Marianne Boesky Gallery is pleased to present Golden State, an exhibition that explores the diversity of urban and suburban experience in California, predominantly from the 1970s through the present day. Curated by Drew Sawyer, William J. and Sarah Ross Soter Associate Curator of Photography at the Columbus Museum of Art in Ohio, the exhibition features the work of seven American photographers, whose meticulously staged and documentary style images capture distinctions of class and economy and speak to individual and communal aspirations. On view March 29 through April 27, 2017 at 507 W. 24th Street, Golden State connects to issues at the very core of today’s political tumult, through depictions of a state that has at once emerged at the forefront of the progressive movement and encapsulates the growing disparities between economic classes.

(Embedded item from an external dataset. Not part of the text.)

{"material": "amorphous Tb₀.₆P₀.₄O₁.₉ on Ge₇Sn", "family": "amorphous insulators on silicon, germanium and other cubic channels", "design": {"channel": "Ge7Sn", "host": "Tb", "guest": "P", "share": 0.4, "nitrogen": 0}, "what": "one periodic stack of amorphous Tb₀.₆P₀.₄O₁.₉ and Ge₇Sn(001), with two interfaces", "formula": "Sn12Tb28Ge76O103P18", "method": "A stack is periodic, with two abrupt interfaces on Ge₇Sn(001), and has no native oxide, interlayer, hydrogen or fixed charge. The insulator has just enough extra anions to take the electrons of the faces' cut bonds. The channel is an unstrained, ordered cell of eight atoms, and not a random alloy. The insulator was melted and quenched between the faces by the learned potential PET-MAD, with every mass set to 25 u, under restraints that keep the channel whole, its back bonds free of anions, the anions apart and the film unpolarised. Then r²SCAN relaxed it for up to about eight steps at one k-point, with the channel's inner planes held, and lined up the two sides by the potentials at their atoms. The insulator's edges are medians over 6 cells of the glass alone, which PET-MAD quenched and r²SCAN relaxed. They are from PBE0 with 1/ε∞ of exact exchange, in one snapshot of PET-MAD's zero-point and 300 K vibrations. The channel's edges are HSE06's at r²SCAN's lattice, with the valence edge raised as spin–orbit coupling raises r²SCAN's. The code is our DFT code, but for the channel's lattice and spin–orbit shift and the glass's ε∞, which are VASP's.", "check_against_measurements": {"summary": "This method failed its check, against internal photoemission from one group on 12 channels and photoemission from seven groups on silicon. Between channels, a change in the insulator's conduction edge over the channel's valence edge was 0.68 eV off (root mean square), where 0.5 was allowed and predicting no change gives 0.70. A change of insulator was 0.69 eV off for electrons, against 0.64, and 0.87 for holes, against 0.92. Without silica, both were about twice as far off as predicting no change. Against internal photoemission, the conduction edges of insulators other than silica lay 0.5 eV too low on silicon, on average, and 0.5 eV too high on germanium. Barriers for holes were 0.7 eV too high on average, and Al₂O₃'s and HfO₂'s on silicon 0.9 to 2.3 eV too high. Nine of the alloy channels weren't compared, SiGe among them. The channel's gap, which the barrier for electrons subtracts, is unchecked, as are the density, the permittivity and the bonds.", "properties": {}}, "known_limit": "Where our DFT code holds a lanthanide's 4f shell in the core, it uses pslibrary's PAW files with an added f projector. That projector was set by agreement with VASP, so a repeat in VASP isn't wholly independent.", "caveats": ["The potential feels no long-range field, and it sets where the ions near the interface end up, and so the interface's dipole. Melting eight pairs again in r²SCAN moved their mean barriers by up to 0.7 eV, and the standard errors leave that out.", "A stack has a gap if r²SCAN gives it over 0.3 eV at its one k-point. The others are averaged in, and the mean is unsound if they are the majority.", "The learned potential treated Tb as Y. DFT has Tb with its 4f shell in the core, so the edges leave out any 4f levels.", "By our own rule, a cell is partly crystallised if its cations' strongest Bragg peak is over half a perfect crystal's. Glassy ones have 0.15 to 0.4 of it, and some lie between.", "The hybrid's gaps of these glasses can miss those of real films by about 2 eV either way. Silica's is 9.9 eV against a measured 8.9 (Afanas'ev and Stesmans, 2000)."], "caution": "Some of these results are doubtful; see the notes after them.", "this_stack": {"electron_barrier_ev": 4.035, "hole_barrier_ev": 3.226, "r2scan_gap_at_one_k_point_ev": 0.665}, "mean_of_all_stacks": {"electron_barrier_ev": 3.927, "hole_barrier_ev": 3.334, "percent_with_a_gap": 70.0}, "partly_crystallised": false, "strongest_bragg_peak_of_the_cations": 0.184, "mean_atom_of_the_channel_faces": {"bonds_to_insulator_anions": 1.938, "bonds_to_insulator_cations": 0.0, "bonds_along_the_face": 0.0, "share_with_under_four_bonds": 0.125}, "largest_force_left_ev_angstrom": 0.125, "quench_ps": 14.1, "structure_from_learned_potential": {"lattice_angstrom": [[11.592, 0.0, 0.0], [0.0, 11.592, 0.0], [0.0, 0.0, 33.106]], "sites_fractional": [["Ge", 0.985, 0.9985, 0.444], ["Ge", 0.2564, 0.2777, 0.4285], ["Ge", 0.0378, 0.5105, 0.4362], ["Ge", 0.2107, 0.7421, 0.4518], ["Ge", 0.5107, 0.0108, 0.4374], ["Ge", 0.8377, 0.371, 0.4765], ["Ge", 0.4926, 0.4436, 0.4399], ["Ge", 0.7617, 0.7822, 0.4434], ["Ge", 0.1348, 0.3915, 0.3851], ["Sn", 0.3692, 0.1201, 0.3911], ["Ge", 0.114, 0.8718, 0.3982], ["Sn", 0.3806, 0.6292, 0.4061], ["Ge", 0.64, 0.3435, 0.3943], ["Sn", 0.8538, 0.1686, 0.4054], ["Ge", 0.6306, 0.8816, 0.3956], ["Sn", 0.8666, 0.6194, 0.3997], ["Ge", 0.0016, 0.2557, 0.3515], ["Ge", 0.2368, 0.9852, 0.3505], ["Ge", 0.9966, 0.7487, 0.3521], ["Ge", 0.2628, 0.5157, 0.3489], ["Ge", 0.5042, 0.2506, 0.3479], ["Ge", 0.7555, 0.0116, 0.3534], ["Ge", 0.5026, 0.7541, 0.3536], ["Ge", 0.7408, 0.4907, 0.3516], ["Ge", 0.125, 0.125, 0.3078], ["Ge", 0.375, 0.375, 0.3078], ["Ge", 0.125, 0.625, 0.3078], ["Ge", 0.375, 0.875, 0.3078], ["Ge", 0.625, 0.125, 0.3078], ["Ge", 0.875, 0.375, 0.3078], ["Ge", 0.625, 0.625, 0.3078], ["Ge", 0.875, 0.875, 0.3078], ["Ge", 0.0041, 0.9959, 0.2655], ["Ge", 0.2459, 0.2541, 0.2655], ["Ge", 0.0041, 0.4959, 0.2655], ["Ge", 0.2459, 0.7541, 0.2655], ["Ge", 0.5041, 0.9959, 0.2655], ["Ge", 0.7459, 0.2541, 0.2655], ["Ge", 0.5041, 0.4959, 0.2655], ["Ge", 0.7459, 0.7541, 0.2655], ["Ge", 0.125, 0.375, 0.2203], ["Sn", 0.375, 0.125, 0.2203], ["Ge", 0.125, 0.875, 0.2203], ["Sn", 0.375, 0.625, 0.2203], ["Ge", 0.625, 0.375, 0.2203], ["Sn", 0.875, 0.125, 0.2203], ["Ge", 0.625, 0.875, 0.2203], ["Sn", 0.875, 0.625, 0.2203], ["Ge", 0.0041, 0.2541, 0.1751], ["Ge", 0.2459, 0.9959, 0.1751], ["Ge", 0.0041, 0.7541, 0.1751], ["Ge", 0.2459, 0.4959, 0.1751], ["Ge", 0.5041, 0.2541, 0.1751], ["Ge", 0.7459, 0.9959, 0.1751], ["Ge", 0.5041, 0.7541, 0.1751], ["Ge", 0.7459, 0.4959, 0.1751], ["Ge", 0.125, 0.125, 0.1328], ["Ge", 0.375, 0.375, 0.1328], ["Ge", 0.125, 0.625, 0.1328], ["Ge", 0.375, 0.875, 0.1328], ["Ge", 0.625, 0.125, 0.1328], ["Ge", 0.875, 0.375, 0.1328], ["Ge", 0.625, 0.625, 0.1328], ["Ge", 0.875, 0.875, 0.1328], ["Ge", 0.9976, 0.0018, 0.0907], ["Ge", 0.2459, 0.2556, 0.0886], ["Ge", 0.005, 0.4992, 0.0882], ["Ge", 0.2421, 0.7603, 0.0901], ["Ge", 0.5059, 0.003, 0.0872], ["Ge", 0.7401, 0.256, 0.0907], ["Ge", 0.5041, 0.5026, 0.0902], ["Ge", 0.751, 0.7501, 0.0858], ["Ge", 0.1255, 0.3768, 0.0427], ["Sn", 0.3827, 0.1445, 0.04], ["Ge", 0.1241, 0.8911, 0.0465], ["Sn", 0.3755, 0.6352, 0.0453], ["Ge", 0.6346, 0.3894, 0.0461], ["Sn", 0.8668, 0.1278, 0.0449], ["Ge", 0.6317, 0.8818, 0.0417], ["Sn", 0.8997, 0.6354, 0.0366], ["Ge", 0.9901, 0.2617, 0.0003], ["Ge", 0.2473, 0.0073, 0.9998], ["Ge", 0.0229, 0.7854, 0.9915], ["Ge", 0.2586, 0.4956, 0.999], ["Ge", 0.4861, 0.3145, 0.9997], ["Ge", 0.7859, 0.9665, 0.9955], ["Ge", 0.4768, 0.795, 0.0006], ["Ge", 0.7892, 0.4684, 0.9989], ["O", 0.588, 0.6407, 0.713], ["Tb", 0.6635, 0.508, 0.6782], ["O", 0.7661, 0.791, 0.5827], ["P", 0.5525, 0.2586, 0.9083], ["Tb", 0.8447, 0.4326, 0.7745], ["O", 0.2085, 0.4088, 0.5434], ["Tb", 0.6095, 0.8478, 0.8949], ["O", 0.6828, 0.5944, 0.5623], ["O", 0.3184, 0.4377, 0.6083], ["O", 0.6735, 0.2706, 0.541], ["Tb", 0.3652, 0.5021, 0.9116], ["P", 0.1772, 0.3275, 0.8975], ["O", 0.9201, 0.9268, 0.7805], ["O", 0.2009, 0.4372, 0.8716], ["Tb", 0.3602, 0.759, 0.5718], ["O", 0.7668, 0.0711, 0.5323], ["Tb", 0.9886, 0.4705, 0.6495], ["P", 0.9683, 0.206, 0.5985], ["Tb", 0.0726, 0.0909, 0.9071], ["O", 0.4135, 0.3327, 0.5498], ["O", 0.3528, 0.2256, 0.8152], ["O", 0.597, 0.0116, 0.647], ["O", 0.2775, 0.3393, 0.7594], ["Tb", 0.5033, 0.7565, 0.6722], ["O", 0.5495, 0.7661, 0.5727], ["Tb", 0.0255, 0.0007, 0.6737], ["P", 0.7809, 0.1967, 0.543], ["O", 0.9585, 0.5356, 0.9055], ["O", 0.4036, 0.4663, 0.6784], ["P", 0.6687, 0.5767, 0.9159], ["P", 0.3917, 0.2913, 0.7773], ["O", 0.84, 0.5746, 0.6695], ["O", 0.209, 0.0183, 0.6197], ["Tb", 0.8364, 0.7554, 0.6525], ["O", 0.6568, 0.2191, 0.8017], ["O", 0.654, 0.6796, 0.6315], ["Tb", 0.8642, 0.3859, 0.9009], ["O", 0.989, 0.6531, 0.6063], ["O", 0.2207, 0.0129, 0.9477], ["Tb", 0.4163, 0.1061, 0.5408], ["P", 0.2929, 0.9744, 0.6511], ["O", 0.4252, 0.6904, 0.7771], ["O", 0.0474, 0.3047, 0.9026], ["P", 0.0635, 0.6493, 0.7941], ["Tb", 0.3854, 0.7962, 0.8344], ["O", 0.0838, 0.7186, 0.8332], ["O", 0.4301, 0.9081, 0.8869], ["O", 0.7429, 0.9941, 0.9423], ["O", 0.3521, 0.9354, 0.5527], ["O", 0.4045, 0.6313, 0.6285], ["O", 0.1317, 0.5037, 0.6816], ["O", 0.0258, 0.7485, 0.7619], ["P", 0.4171, 0.4998, 0.6346], ["O", 0.7108, 0.5088, 0.8791], ["O", 0.5664, 0.4731, 0.4838], ["Tb", 0.1654, 0.9636, 0.5421], ["O", 0.5182, 0.0482, 0.4864], ["O", 0.341, 0.8775, 0.9957], ["O", 0.4803, 0.3543, 0.8868], ["O", 0.5553, 0.2143, 0.6706], ["O", 0.5705, 0.7625, 0.8382], ["Tb", 0.2566, 0.5088, 0.7239], ["O", 0.5382, 0.5708, 0.9191], ["O", 0.0149, 0.11, 0.8341], ["P", 0.5099, 0.1187, 0.6454], ["O", 0.0068, 0.8499, 0.6306], ["O", 0.2251, 0.5643, 0.9534], ["O", 0.0471, 0.1592, 0.9688], ["O", 0.4417, 0.8577, 0.7281], ["O", 0.1223, 0.6158, 0.4614], ["O", 0.1008, 0.7731, 0.9462], ["O", 0.9984, 0.8285, 0.5562], ["P", 0.8256, 0.019, 0.9043], ["O", 0.8693, 0.8936, 0.4542], ["O", 0.8639, 0.1458, 0.9004], ["O", 0.9358, 0.9482, 0.9056], ["O", 0.6923, 0.5202, 0.7956], ["O", 0.0222, 0.1371, 0.7194], ["O", 0.7131, 0.6991, 0.918], ["Tb", 0.2981, 0.8401, 0.9273], ["O", 0.5654, 0.2818, 0.9547], ["O", 0.2516, 0.3351, 0.9347], ["O", 0.9821, 0.1511, 0.6387], ["O", 0.7077, 0.3934, 0.7242], ["O", 0.4425, 0.2005, 0.7473], ["O", 0.0279, 0.3185, 0.7631], ["P", 0.6615, 0.7067, 0.5849], ["O", 0.2654, 0.8312, 0.7702], ["O", 0.1748, 0.7695, 0.5889], ["O", 0.9889, 0.4144, 0.4764], ["O", 0.0217, 0.0008, 0.4954], ["P", 0.3577, 0.765, 0.7464], ["O", 0.745, 0.989, 0.8686], ["O", 0.7264, 0.773, 0.4939], ["O", 0.1913, 0.0684, 0.7817], ["O", 0.0019, 0.3332, 0.5967], ["Tb", 0.8201, 0.1567, 0.8257], ["O", 0.0268, 0.136, 0.565], ["O", 0.3693, 0.3558, 0.4542], ["O", 0.3995, 0.4326, 0.9821], ["O", 0.8028, 0.7496, 0.76], ["P", 0.3278, 0.4305, 0.5592], ["O", 0.4868, 0.1398, 0.6017], ["O", 0.9645, 0.5655, 0.7964], ["Tb", 0.1469, 0.231, 0.8062], ["Tb", 0.8408, 0.8924, 0.5257], ["P", 0.9093, 0.8216, 0.7535], ["P", 0.0442, 0.7687, 0.5953], ["O", 0.4987, 0.1415, 0.9019], ["Tb", 0.0925, 0.9429, 0.815], ["Tb", 0.5771, 0.4442, 0.5465], ["O", 0.2006, 0.9559, 0.8691], ["O", 0.8459, 0.2194, 0.754], ["Tb", 0.6418, 0.2263, 0.7368], ["O", 0.8764, 0.255, 0.5152], ["O", 0.8383, 0.3415, 0.8339], ["Tb", 0.3624, 0.0733, 0.8611], ["O", 0.8824, 0.3581, 0.9759], ["O", 0.2402, 0.1333, 0.5294], ["O", 0.496, 0.7928, 0.949], ["O", 0.8898, 0.8613, 0.984], ["O", 0.1462, 0.2265, 0.4585], ["Tb", 0.1026, 0.6298, 0.8987], ["O", 0.9354, 0.3315, 0.6958], ["O", 0.4777, 0.3869, 0.7856], ["Tb", 0.1057, 0.2607, 0.5199], ["O", 0.1721, 0.5965, 0.777], ["O", 0.3647, 0.87, 0.6381], ["O", 0.7233, 0.4986, 0.9511], ["O", 0.3219, 0.6917, 0.7103], ["O", 0.4117, 0.9751, 0.8093], ["O", 0.2314, 0.8094, 0.4977], ["O", 0.6844, 0.0475, 0.7161], ["O", 0.5358, 0.4598, 0.6188], ["O", 0.6735, 0.2702, 0.8905], ["O", 0.2116, 0.2131, 0.8739], ["O", 0.816, 0.9909, 0.6566], ["Tb", 0.6237, 0.3826, 0.8337], ["P", 0.9603, 0.2479, 0.7304], ["Tb", 0.6286, 0.681, 0.7791], ["O", 0.3918, 0.0703, 0.6654], ["Tb", 0.3482, 0.0229, 0.7522], ["O", 0.2269, 0.9639, 0.6913], ["O", 0.3027, 0.6836, 0.8857], ["O", 0.8305, 0.2049, 0.5877], ["P", 0.702, 0.9788, 0.6782], ["O", 0.927, 0.8505, 0.7084], ["O", 0.3864, 0.5452, 0.5477], ["O", 0.6778, 0.8495, 0.6834]]}, "structure_after_r2scan": {"lattice_angstrom": [[11.592, 0.0, 0.0], [0.0, 11.592, 0.0], [0.0, 0.0, 33.106]], "sites_fractional": [["Ge", 0.9918, 0.9861, 0.4476], ["Ge", 0.2583, 0.2735, 0.4301], ["Ge", 0.0323, 0.4985, 0.4365], ["Ge", 0.2239, 0.711, 0.453], ["Ge", 0.512, 0.0067, 0.4362], ["Ge", 0.8319, 0.3612, 0.4769], ["Ge", 0.4943, 0.4365, 0.4403], ["Ge", 0.7655, 0.779, 0.4434], ["Ge", 0.135, 0.384, 0.3863], ["Sn", 0.3695, 0.1188, 0.3913], ["Ge", 0.1234, 0.8627, 0.4004], ["Sn", 0.3862, 0.6176, 0.4024], ["Ge", 0.6393, 0.3438, 0.3935], ["Sn", 0.8585, 0.1558, 0.4051], ["Ge", 0.6378, 0.8801, 0.3952], ["Sn", 0.8677, 0.6161, 0.4002], ["Ge", 0.0005, 0.2523, 0.3513], ["Ge", 0.237, 0.9834, 0.3507], ["Ge", 0.9989, 0.7484, 0.353], ["Ge", 0.2581, 0.5097, 0.3483], ["Ge", 0.5039, 0.2497, 0.3478], ["Ge", 0.7572, 0.0102, 0.352], ["Ge", 0.5049, 0.7549, 0.3531], ["Ge", 0.7406, 0.4903, 0.3512], ["Ge", 0.125, 0.125, 0.3078], ["Ge", 0.375, 0.375, 0.3078], ["Ge", 0.125, 0.625, 0.3078], ["Ge", 0.375, 0.875, 0.3078], ["Ge", 0.625, 0.125, 0.3078], ["Ge", 0.875, 0.375, 0.3078], ["Ge", 0.625, 0.625, 0.3078], ["Ge", 0.875, 0.875, 0.3078], ["Ge", 0.0041, 0.9959, 0.2655], ["Ge", 0.2459, 0.2541, 0.2655], ["Ge", 0.0041, 0.4959, 0.2655], ["Ge", 0.2459, 0.7541, 0.2655], ["Ge", 0.5041, 0.9959, 0.2655], ["Ge", 0.7459, 0.2541, 0.2655], ["Ge", 0.5041, 0.4959, 0.2655], ["Ge", 0.7459, 0.7541, 0.2655], ["Ge", 0.125, 0.375, 0.2203], ["Sn", 0.375, 0.125, 0.2203], ["Ge", 0.125, 0.875, 0.2203], ["Sn", 0.375, 0.625, 0.2203], ["Ge", 0.625, 0.375, 0.2203], ["Sn", 0.875, 0.125, 0.2203], ["Ge", 0.625, 0.875, 0.2203], ["Sn", 0.875, 0.625, 0.2203], ["Ge", 0.0041, 0.2541, 0.1751], ["Ge", 0.2459, 0.9959, 0.1751], ["Ge", 0.0041, 0.7541, 0.1751], ["Ge", 0.2459, 0.4959, 0.1751], ["Ge", 0.5041, 0.2541, 0.1751], ["Ge", 0.7459, 0.9959, 0.1751], ["Ge", 0.5041, 0.7541, 0.1751], ["Ge", 0.7459, 0.4959, 0.1751], ["Ge", 0.125, 0.125, 0.1328], ["Ge", 0.375, 0.375, 0.1328], ["Ge", 0.125, 0.625, 0.1328], ["Ge", 0.375, 0.875, 0.1328], ["Ge", 0.625, 0.125, 0.1328], ["Ge", 0.875, 0.375, 0.1328], ["Ge", 0.625, 0.625, 0.1328], ["Ge", 0.875, 0.875, 0.1328], ["Ge", 0.9981, 0.9993, 0.0916], ["Ge", 0.2463, 0.2531, 0.0896], ["Ge", 0.0059, 0.4961, 0.089], ["Ge", 0.2435, 0.7582, 0.0908], ["Ge", 0.5054, 0.0018, 0.088], ["Ge", 0.7403, 0.2531, 0.0912], ["Ge", 0.5053, 0.5006, 0.0907], ["Ge", 0.7507, 0.7474, 0.0867], ["Ge", 0.1236, 0.3704, 0.0441], ["Sn", 0.378, 0.1373, 0.0403], ["Ge", 0.1218, 0.8852, 0.0479], ["Sn", 0.3741, 0.6299, 0.0462], ["Ge", 0.632, 0.3828, 0.0466], ["Sn", 0.866, 0.1231, 0.046], ["Ge", 0.6282, 0.8769, 0.0436], ["Sn", 0.894, 0.6265, 0.0375], ["Ge", 0.9901, 0.2528, 0.0022], ["Ge", 0.2459, 0.9951, 0.0014], ["Ge", 0.0159, 0.7782, 0.9948], ["Ge", 0.2574, 0.4877, 0.0023], ["Ge", 0.4838, 0.3049, 0.0014], ["Ge", 0.78, 0.9624, 0.9986], ["Ge", 0.476, 0.7865, 0.0028], ["Ge", 0.7867, 0.4578, 0.9998], ["O", 0.5717, 0.6193, 0.7127], ["Tb", 0.6484, 0.4879, 0.6777], ["O", 0.7524, 0.775, 0.5831], ["P", 0.5432, 0.2418, 0.9102], ["Tb", 0.835, 0.416, 0.7742], ["O", 0.1971, 0.3917, 0.5424], ["Tb", 0.6037, 0.8291, 0.895], ["O", 0.6739, 0.5775, 0.5634], ["O", 0.305, 0.4212, 0.6072], ["O", 0.6621, 0.2568, 0.5404], ["Tb", 0.3572, 0.4873, 0.9137], ["P", 0.1696, 0.313, 0.8986], ["O", 0.9009, 0.9254, 0.7834], ["O", 0.1925, 0.4244, 0.8737], ["Tb", 0.3446, 0.7375, 0.5628], ["O", 0.7595, 0.0601, 0.5319], ["Tb", 0.9763, 0.4548, 0.6496], ["P", 0.9513, 0.1862, 0.6012], ["Tb", 0.0671, 0.0757, 0.9084], ["O", 0.4026,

Among the artists featured in the exhibition are John Divola, Buck Ellison, Christina Fernandez, Anthony Hernandez, Catherine Opie, and Larry Sultan, all of whom have been based in California throughout their careers. While artists like Fernandez, Hernandez, and Ellison are well known and acclaimed on the West Coast, they have received less recognition nationally. Golden State offers a dynamic opportunity to introduce the work of these California photographers to East Coast audiences, and to position them within a broader artistic and socio-political dialogue.
The exhibition will also include several photographs from Dorothea Lange’s series on Japanese-American internment in 1942, which were originally censored by the U.S. government. The inclusion of these images, which feel eerily immediate and contemporary, demarcate California’s position at two important junctures in American history—first, as complicit in government-sanctioned racism and paranoia during World War II, and now in direct and forceful opposition to the same political forces.
The Lange prints are being produced in collaboration with Tim Chambers, founder of Anchor Editions, which creates limited edition archival-quality prints of images in the public domain. All of the proceeds from the sale of these prints will go to support the ACLU.
“In recent years, California has appeared to be more golden than ever. It has emerged as not only a major center for contemporary art, but also the wealthiest and most socially progressive state in the country. Yet, it continues to have the highest rates of poverty and homelessness. Continuing in the tradition of Dorothea Lange, the artists in this exhibition examine the social and economic life of California with critical and exacting eyes,” said Sawyer. “One senses in these photographs what Joan Didion once observed of her native state: ‘California is a place in which a boom mentality and a sense of Chekhovian loss meet in uneasy suspension; in which the mind is troubled by some buried but ineradicable suspicion that things better work here, because here, beneath the immense bleached sky, is where we run out of continent.’”
For the exhibition, Sawyer selected works from each of the artist’s wide-ranging series to provide a rich visual narrative on lifestyle and how we define the American dream. Some of the exhibition highlights include:
● Photographs from Christina Fernandez’s 2002 series Lavanderia, which explore the intersections of public and private life among Latinos living in eastern Los Angeles through documentary style photographs of laundromat windows at night;
● Black-and-white photographs by Anthony Hernandez of public transit areas around Los Angeles, shot in 1979, and his color images of scenes from Rodeo Drive in the 1980s;
● John Divola’s images of suburbanites in the San Fernando Valley in the early 1970s. Shown in groups, with subjects identically posed, the series highlights the uniformity of suburban developments and behaviors;
● Selections from Larry Sultan’s 2006-09 Homeland series, in which the artist hired day laborers to act within landscapes that sit at the outskirts of suburban developments in Marin County. The images encapsulate at once the desolation of being just outside a community and the freedom that being the “other” can offer;
● Buck Ellison’s vividly colored photographs of teen girls munching on hummus, organic vegetable gardens at elite prep schools, and men cooking in their kitchens that confront idealized, pre-packaged socially and environmentally conscious lifestyles;
● A selection from Catherine Opie’s Domestic series (1995-98), in which the artist photographed lesbian couples and families in their homes and environments. The large-scale color portraits document the construction of communities.
The exhibition will be accompanied by a publication with an essay on the subject by Sawyer, along with images of featured works.